Photo and Commentary ©2023 by Shelley Schurch
Sunday, November 19, 2023
I’m puzzled at the decision made by three-blocks-away neighbors. Last week they had a big, colorful inflatable turkey in their front yard. Two days ago as we walked by on our morning trek, we spied the turkey, still fully-inflated, sitting amongst boxes in their garage. A Charlie Brown and friends nativity scene and other Christmas decorations had usurped its place on the lawn.
What?! Why was the turkey benched, when it was still a full week before Thanksgiving? Then we noticed that their neighbors across the cul-de-sac had their Christmas tree up and shining in their living room window. Maybe the two families had raced to see who could be first to be lit-up for Christmas. Whatever the reason, it was Good-bye, Gobbler.
I love the Thanksgiving season, and I don’t like to see it squashed in so briefly between Halloween and Christmas.
And so I let it expand at least throughout the month of November. I love the reminder I bring out each year: “If we pause to think, we’ll have cause to thank.”
So this Thanksgiving week I’m going to pause longer, and with more intention than usual, to find my thankfulness. Once I find it, I’m going to write it down, speak it, send it, share it.
As I begin my “thinking about thanking,” I realize that this November is, like all Novembers, bitter and sweet:
My mother and oldest sister were born in November. My mother also died in November, three days before her birthday.

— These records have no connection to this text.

Calculated properties

1T-TiS2 [P-3m1], Sn substituting for Ti, 1 in 9 by HSE06+D3(BJ) => energy of substitution 3.66 eV
Zn<sub>2</sub>HgO<sub>3</sub> [Fdd2], Ga<sub>Zn</sub> (site 1 of 3), 1 out of 8 by DFT-r2SCAN => energy of substitution -1.18 eV
AgNiCoSb<sub>4</sub> [C2/m] by DFT-PBEsol => formation enthalpy -0.07 eV per atom
Ni<sub>2</sub>Co [C2/c] by DFT-PBEsol => longitudinal wave velocity of the polycrystalline aggregate 6.470 km s⁻¹, transverse acoustic velocity v<sub>T</sub> in polycrystalline form 3.551 km s⁻¹, elastic-constant Debye temperature T<sub>D</sub> 540.1 K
ScBiO3 [Cc] by PBEsol → ΔEf -2.42 eV atom⁻¹
Zr6BSi2 [P-62m] by OFR2 → ΔEf -0.65 eV atom⁻¹
TaNiRhZn [I-4m2] by r2SCAN+rVV10 → ΔEf -0.43 eV atom⁻¹
MgPb3S3Se [R3m, rhombohedral] by HSE06 → ΔEf -0.77 eV atom⁻¹
MgBa3O4 [R-3c, rhombohedral] by PBEsol → ΔEf -2.51 eV atom⁻¹
RbBrF2 [P6_3/mmc, hexagonal] by revTPSS → ΔEf -1.80 eV atom⁻¹
SnPdMgLi [F-43m, cubic] by OFR2 → ΔEf -0.57 eV atom⁻¹
Bi2Se3 [P-3m1] by r2SCAN-L (remark: doubtful: it includes the strain energy of another functional's geometry) → ΔEf -0.43 eV atom⁻¹; vs measured: Bi2Se3 (R-3m): formation enthalpy = -140.2 kJ/mol (298 K)
MgCaSrAs2 [Cmc2_1, orthorhombic] by mBEEF → ΔEf -1.22 eV atom⁻¹
Mg2Ti3 [R-3m, rhombohedral] by MACE-MPA-0 (machine-learned potential) → ΔEf 0.23 eV atom⁻¹
ZnAg2 [Fmmm, orthorhombic] by HSE06 → ΔEf -0.05 eV atom⁻¹
In2Ge2O7 [P21/c] by AM05 (remark: doubtful: it includes the strain energy of another functional's geometry) → ΔEf -1.59 eV atom⁻¹
Sn5GeS2Se2Te2 [Cm, monoclinic] by r²SCAN → ΔEf -0.30 eV atom⁻¹
Zr3Hf2N4 [P-3m1, trigonal] by SevenNet-0 (machine-learned potential) → ΔEf -1.59 eV atom⁻¹
NaAcSeTe [R3m] by r²SCAN → ΔEf -1.83 eV atom⁻¹
BeNaP [P6_3/mmc, hexagonal] by PET-OMat-S+D3(BJ) (machine-learned potential) → ΔEf -0.47 eV atom⁻¹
Calculated properties

Calculations on Hg$_{3}$Hf$_{6}$N$_{4}$ in R$\bar{3}$m with r2SCAN meta-GGA yield a density of 14.39 g/cm³, an E$_{hull}$ (compound itself excluded from the hull) of 52 meV atom⁻¹, an energy of cohesion of 5.72 eV atom⁻¹ and a total density of states (TDOS) at E$_{F}$ of 0.44 per eV per atom.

First-principles data

Within DFT-r2SCAN, BaSc₄Au₃Sb (P4/nmm, No. 129) is found to have a volume per atom of 24.3 Å^3/atom. Within r²SCAN+U+rVV10, Ca₂FeO₃Cl (P4/nmm, No. 129) is found to have a volume per atom of 14.2 Å^3/atom. As measured, it has a volume of 14.44 Å³/atom (diffraction). Within DFT-r2SCAN, HfPdAs (P-62m, No. 189) is found to have a volume per atom of 17.0 Å^3/atom. Within DFT-r2SCAN, KWO₃ (Pm-3m, No. 221) is found to have a volume per atom of 12.1 Å^3/atom. Within DFT-r2SCAN, RbTlMg2F6 (Fm-3m) is found to have a volume per atom of 13.5 Å^3/atom. Within DFT-r2SCAN, Li₂PbZnO₄ (I-4, No. 82) is found to have a volume per atom of 12.3 Å^3/atom. CrB-type yttrium monosilicide was studied in DFT-r2SCAN, where its volume per atom equals 21.7 Å^3/atom. Within DFT-r2SCAN, cesium hexafluoroantimonate (R-3, No. 148) is found to have a volume per atom of 18.1 Å^3/atom. In experiments on it, the volume is 18.62 Å³/atom (diffraction).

Within a few days last week we heard news of an engagement, and news of a divorce. Hearts entwined, hearts broken.
There was a wonderful Thanksgiving dinner at church yesterday, with the added joy of the dedication of our long-awaited renovated church kitchen. But some dear friends couldn’t attend as planned, sending instead an urgent prayer request for a loved one.
And so we turn again to Romans 12:15 and, “Rejoice with those who rejoice, and weep with those who weep.”
But there will come a Day when all tears are wiped away. There will be no more bitter, only sweet.
When I was growing up we had a heavy, ornate dining room table that had come with the house when my parents bought it in the late 1930’s. For holiday meals we “put the leaves in.” That meant that two strong people at opposite ends of the table pulled it apart far enough to allow access to wooden inserts, or extensions, folded and stored in the table’s innards. (For some reason unbeknownst to me, we called them “leaves.”)
We could add one, two, or even three leaves before the table was shoved together again. Three leaves meant a lovely, long table. The sight of it, and the elegant, ivory lace tablecloth covering it, heightened my anticipation of the feast to come. I knew there would be food we only tasted on holidays, including my favorite clover-leaf rolls with real butter. There would be family, and there would be guests; plenty of room for all.
My child’s heart (and stomach) could wish for nothing better.
All these years later, both my heart and stomach still appreciate holiday tables and all they include – the family, friends, and feasting. But I am waiting for a better table. I am anticipating a higher holiday, a celebration beyond our imagining, when we sit down together in heaven. All the table leaves will be added; there will be plenty of room for all.
And Jesus, our Host, will welcome us home, and spread out His scarred hands to bless the food.
By God’s sufficient grace, and by His grace alone, you’ll find me at the feast.